I was just searching if there is already a report of this problem
Created a page "foo & bar" that failed the XHTML validation because of these unescaped "
&" char. It’s nice to have it stored in the DB as it is, but it has to be escaped before the output.
This function might be of use, used it on my old homepage before movind to MODx:
<?php
/**
* Escape a string
* @param string
* @param string
* @return string
*/
function escape_string($string, $type="html") {
switch($type) {
case 'html':
//Convert special characters to HTML entities
return htmlspecialchars($string, ENT_QUOTES);
case 'full_html':
//Convert all applicable characters to HTML entities
return htmlentities($string, ENT_QUOTES);
case 'quotes':
//Escape unescaped single quotes
return preg_replace("%(?<!\\\\)'%", "\\'", $string);
case 'url':
//URL-encode according to RFC 1738
return rawurlencode($string);
case 'javascript':
//Escape backslashes, quotes, newlines, etc.

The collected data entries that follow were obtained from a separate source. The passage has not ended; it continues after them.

Relaxed structures: MoSeS

In MoSeS, one S atom in 12 (site 1 of 2) was replaced by As or Sb. All runs used one cell of 36 atoms, in which the atoms and the lattice relaxed.

As substituting for S (site 1 of 2) in MoSeS (P-3m1), 1 in 12, relaxed in PBE+D3(BJ) (GPAW):
{"group": "P31m", "cell": {"a": 5.579, "c": 24.578}, "sites": [["As", "1a", 0, 0, 0.81], ["Mo", "1a", 0, 0, 0.1197], ["Mo", "1a", 0, 0, 0.6313], ["Mo", "2b", "1/3", "2/3", 0.1196], ["Mo", "2b", "1/3", "2/3", 0.6316], ["Mo", "3c", 0, 0.662, 0.8785], ["Mo", "3c", 0, 0.6667, 0.3711], ["S", "1a", 0, 0, 0.9395], ["S", "2b", "1/3", "2/3", 0.8163], ["S", "2b", "1/3", "2/3", 0.9416], ["S", "3c", 0, 0.6666, 0.1823], ["S", "3c", 0, 0.6669, 0.0569], ["Se", "1a", 0, 0, 0.3021], ["Se", "1a", 0, 0, 0.44], ["Se", "2b", "1/3", "2/3", 0.3022], ["Se", "2b", "1/3", "2/3", 0.44], ["Se", "3c", 0, 0.6662, 0.5625], ["Se", "3c", 0, 0.6683, 0.7002]]}

Sb substituting for S (site 1 of 2) in MoSeS (P-3m1), 1 in 12, relaxed in PBE+D3(BJ) (GPAW):
{"group": "P31m", "cell": {"a": 5.588, "c": 24.771}, "sites": [["Mo", "1a", 0, 0, 0.121], ["Mo", "1a", 0, 0, 0.6285], ["Mo", "2b", "1/3", "2/3", 0.1209], ["Mo", "2b", "1/3", "2/3", 0.6284], ["Mo", "3c", 0, 0.6568, 0.8824], ["Mo", "3c", 0, 0.6667, 0.3703], ["S", "1a", 0, 0, 0.941], ["S", "2b", "1/3", "2/3", 0.8198], ["S", "2b", "1/3", "2/3", 0.9454], ["S", "3c", 0, 0.6665, 0.1831], ["S", "3c", 0, 0.6671, 0.0588], ["Sb", "1a", 0, 0, 0.8047], ["Se", "1a", 0, 0, 0.302], ["Se", "1a", 0, 0, 0.4386], ["Se", "2b", "1/3", "2/3", 0.302], ["Se", "2b", "1/3", "2/3", 0.4386], ["Se", "3c", 0, 0.6668, 0.6967], ["Se", "3c", 0, 0.6668, 0.56]]}

Relaxed structures: SnSiO4

In SnSiO4, every Sn atom was replaced by Ge or W. Each began in the structure of SnSiO4, and the atoms and the lattice relaxed within its symmetry.

GeSiO4 (P-421m), held on the lattice of SnSiO4, relaxed in PBE (VASP):
{"group": "P-42_1m", "cell": {"a": 4.526, "c": 5.974}, "sites": [["Ge", "2c", 0, 0.5, 0.3697], ["O", "4e", 0.1848, 0.6848, 0.6386], ["O", "4e", 0.1925, 0.6925, 0.1117], ["Si", "2c", 0, 0.5, 0.8805]]}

return strtr($string, array('\\' => '\\\\', "'" => "\\'", '"' => '\\"', "\n" => '\\n', '</' => '<\/'));
default:
return $string;
}
}
?>
It can convert only special chars, or all chars (like Umlaute for german language), encode an URL, etc.
Smarty template engine has a more complete function (plugin) that can also escape chars into hex and handle non-standard chars.
This is probably the most needed type:
http://www.php.net/manual/en/function.htmlspecialchars.php
If you need that above function, you are welcome to use it.
Boby